MOSCOW (Reuters) - President Dmitry Medvedev delivered a clear message in a speech at a showcase economic forum on Friday: My vision for Russia is the right one, regardless of who is in the Kremlin next year.
Medvedev used the address to top officials and foreign investors to warn that Russia can only thrive if it works hard to modernize its resource-reliant economy and avoids the one-man rule that stretches back to tsarist times.
He spoke at an investment forum in St Petersburg, but a key member of his audience was back in Moscow — Prime Minister Vladimir Putin, the man who steered him into the presidency in 2008 and is expected to decide whether to take the top job back in an election next March.
In carefully coded language, Medvedev suggested that would be the wrong choice, and that he is the man for the job.
Medvedev warned that stability — Putin’s watchword since he came to power in 2000 — could hide the seeds of stagnation, and said a system that hangs on the authority of a single man is unsustainable.
He took aim at Putin’s soft spots, cautioning against an overbearing state role in the economy and saying Russia cannot stake too much on high energy prices — a central factor in Russia’s resurgence during Putin’s 2000-08 presidency.
“I see this as a campaign message: Medvedev has decided to declare clearly that he is planning to stay for a second term, that the decisions he has taken are essential for the country,” said Gintaras Shlizhyus, an economist at Raiffeisen bank.

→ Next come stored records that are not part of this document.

Computed values

We ran r²SCAN+rVV10 on RbTl2Sn2Cl7 (Imm2) and found that its electron density of states mass is 3.6 m_e, its effective density of conduction states at 300 K is 1.7e+20 per cm³, its distance to the next conduction band is 0.01 eV, its hole mass is 0.64 m_e, its hole density of states mass is 2.2 m_e and its effective density of valence states at 300 K is 8.3e+19 per cm³.

When Rb<sub>2</sub>Pb<sub>2</sub>Ti<sub>2</sub>O<sub>7</sub> (P-3m1) is calculated with r²SCAN, the mean Bader basin volume (Rb) is 26.0 Å³, the mean Bader basin volume (Pb) is 30.6 Å³, the mean Bader basin volume (Ti) is 8.6 Å³ and the mean Bader basin volume (O) is 18.2 Å³.

We ran r²SCAN on SiO<sub>2</sub> (Pna2<sub>1</sub>) and found that its nearest neighbours (Si–O) is 1.61 Å.

We ran r²SCAN+U shifted to the HSE06 gap on Mg2MnNb2O8 (C2/c) and found that its refractive index at long wavelengths is 2.07, its electronic permittivity is 4.30, its refractive index at 589 nm is 2.13, its birefringence at long wavelengths is 0.069, its birefringence at 589 nm is 0.076 and its Abbe number is 23.

We ran r²SCAN on MgNi<sub>5</sub>As<sub>2</sub> (Immm) and found that its unscreened plasma energy of free electrons is 3.00 eV, its least unscreened plasma energy over polarisations is 2.65 eV, its lowest plasmon is 18.35 eV, its plasmonic quality −ε1/ε2 at 633 nm is 0.37, its sunlight absorbed by an opaque piece is 40 % and its daylight through a 10 nm film is 27 %.

When LiPO<sub>3</sub> (P2<sub>1</sub>/c) is calculated with r²SCAN, the electrons per atom (filled shells, P 3p) is 1.1, the band centre from the valence band top (filled shells, P 3p) is -5.38 eV, the electrons per atom (filled shells, O 2p) is 5.1 and the band centre from the valence band top (filled shells, O 2p) is -2.60 eV.

When Mg<sub>2</sub>GeS<sub>4</sub> (I-42m) is calculated with r²SCAN, the energy above hull is 58 meV/atom, the cohesive energy is 3.84 eV/atom and the density is 2.46 g/cm³.

When Ba<sub>2</sub>CuAu<sub>3</sub>Sb<sub>4</sub> (P-4m2) is calculated with r²SCAN+rVV10, the unscreened plasma energy of free electrons is 4.17 eV, the least unscreened plasma energy over polarisations is 2.39 eV, the lowest plasmon is 11.45 eV, the sunlight absorbed by an opaque piece is 48 %, the daylight through a 10 nm film is 27 % and the width of hyperbolic range is 0.00 eV.

We ran r²SCAN+U on Cs<sub>2</sub>CoSiO<sub>4</sub> (Cmc2<sub>1</sub>) and found that its mean Bader charge (Cs) is 0.86 e, its mean Bader charge (Co) is 1.31 e, its mean Bader charge (Si) is 3.29 e and its mean Bader charge (O) is -1.58 e.

We ran r²SCAN on LiSiB<sub>6</sub> (Cmce) and found that its elastic constant (C11) is 371 GPa, its elastic constant (C12) is 55.5 GPa, its elastic constant (C13) is 52.5 GPa, its elastic constant (C22) is 367 GPa, its elastic constant (C23) is 46.8 GPa and its elastic constant (C33) is 478 GPa.

When Sm<sub>2</sub>AlGe<sub>6</sub> (C2/m) is calculated with r²SCAN, the mean Bader charge (Sm) is 1.48 e, the mean Bader charge (Al) is 1.69 e and the mean Bader charge (Ge) is -0.77 e.

When Ba2SrGa2 (Immm) is calculated with r²SCAN, the permittivity at 633 nm (ε1) is -0.66 and the permittivity at 633 nm (ε2) is 13.

We ran r²SCAN on CaGdCuSeS<sub>2</sub> (Cmcm) and found that its hole mass (along a) is 0.62 m_e, its hole mass (along c) is 1.2 m_e and its hole mass (along b) is 12 m_e.

We ran HSE on BaSm<sub>2</sub>ZnO<sub>5</sub> (Pnma) (remark: 4f levels left out) and found that its calculated band gap is 4.55 eV.

We ran r²SCAN on Mg<sub>2</sub>RhAl<sub>4</sub>Ge<sub>2</sub> (I4/mmm) and found that its plasma frequency is 3.36 eV, its rms Fermi velocity is 7.36 ×10⁵ m/s, its resistivity times mean free path is 34.8 ×10⁻¹⁶ Ω m², its lowest plasma frequency is 1.81 eV, its highest plasma frequency is 3.91 eV and its resistivity times mean free path along best axis is 26.2 ×10⁻¹⁶ Ω m².

We ran r²SCAN on LaPd<sub>4</sub>As<sub>2</sub> (Cmmm) and found that its colour CIELAB (L*) is 75, its colour CIELAB (a*) is 3, its colour CIELAB (b*) is 0.00 and its colour CIELAB (C*) is 3.

When Ca<sub>3</sub>NiGa<sub>3</sub> (C2/m) is calculated with r²SCAN, the nearest neighbours (Ni–Ga) is 2.37 Å, the nearest neighbours (Ga–Ga) is 2.67 Å and the nearest neighbours (Ca–Ga) is 3.08 Å.

We ran r²SCAN on Pt5SiAs (P4/mmm) and found that its field gradient Vzz (Si) is 0.29 ×10²¹ V/m², its field gradient's asymmetry (Si) is 0.00, its field gradient Vzz (As) is 6.35 ×10²¹ V/m², its field gradient's asymmetry (As) is 0.00, its quadrupole coupling size (As) is 47.7 MHz and its highest NQR line (As) is 23.9 MHz.

When TlNiIO<sub>6</sub> (P312) is calculated with r²SCAN, the states at the Fermi level is 0.068 per eV per atom.

When Pa2O2SeS2 (R-3m) is calculated with r²SCAN+rVV10, the nearest neighbours (Pa–O) is 2.22 Å, the nearest neighbours (Pa–S) is 2.75 Å and the nearest neighbours (O–Se) is 3.02 Å.

We ran r²SCAN on CaIrGe<sub>2</sub> (Immm) and found that its states at Fermi level with spin-orbit coupling is 0.52 per eV per atom.

We ran r²SCAN+rVV10 on Eu<sub>5</sub>Bi<sub>3</sub> (P6<sub>3</sub>/mcm) and found that its field gradient Vzz (Bi) is 16.7 ×10²¹ V/m², its field gradient's asymmetry (Bi) is 0.26, its quadrupole coupling size (Bi) is 171 MHz and its highest NQR line (Bi) is 28.3 MHz.

When V<sub>2</sub>CrRu (Fm-3m) is calculated with r²SCAN, the colour CIELAB (L*) is 83, the colour CIELAB (a*) is 0.00, the colour CIELAB (b*) is -1 and the colour CIELAB (C*) is 1.

When LaFeNi<sub>2</sub> (R-3m) is calculated with r²SCAN, the nearest neighbours (Fe–Ni) is 2.40 Å and the nearest neighbours (La–Ni) is 2.85 Å.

The address echoed remarks Medvedev has made with increasing volume as the election draws closer.
Despite being the incumbent, he has cast himself as the candidate of change, playing to concerns among Russians and foreign governments alike that Putin’s return would be a signal that Russia will not reform.
“Medvedev is assertively promoting his agenda,” said Boris Makarenko, director of the Center for Political Technologies, a Moscow think-tank.
Makarenko dismissed speculation that Medvedev’s statement that Russia must press on with his modernization program regardless of who is in power sounded like surrender in the shadow-boxing match with Putin.
Medvedev, he said, spoke of the 20-year sweep of Russian history since the Soviet Union collapsed in 1991 but also looked to the future in his address. “That’s enough of a clue that a politician has a future and has ambitions,” he said.
Still, one more speech will do little to fix Medvedev’s big problem: the widespread impression that his three years in office have produced plenty of talk but far less action.
“All the words that are spoken are the right ones, but in practice everything is different,” analyst Yevgeny Volk said.
Although he has repeatedly promised to decide soon whether he will seek a new term, Putin is still widely seen as the one who will make that choice. “Everyone understands that Putin has the last word,” said Shlizhyus.
Volk said that despite their differences, Medvedev would not go far as to run for president against Putin, who may wait to decide after he sees how well his United Russia party does in December parliamentary elections.
“The intrigue continues,” said Yulia Tseplyayeva, an economist at BNP Paribas in Moscow.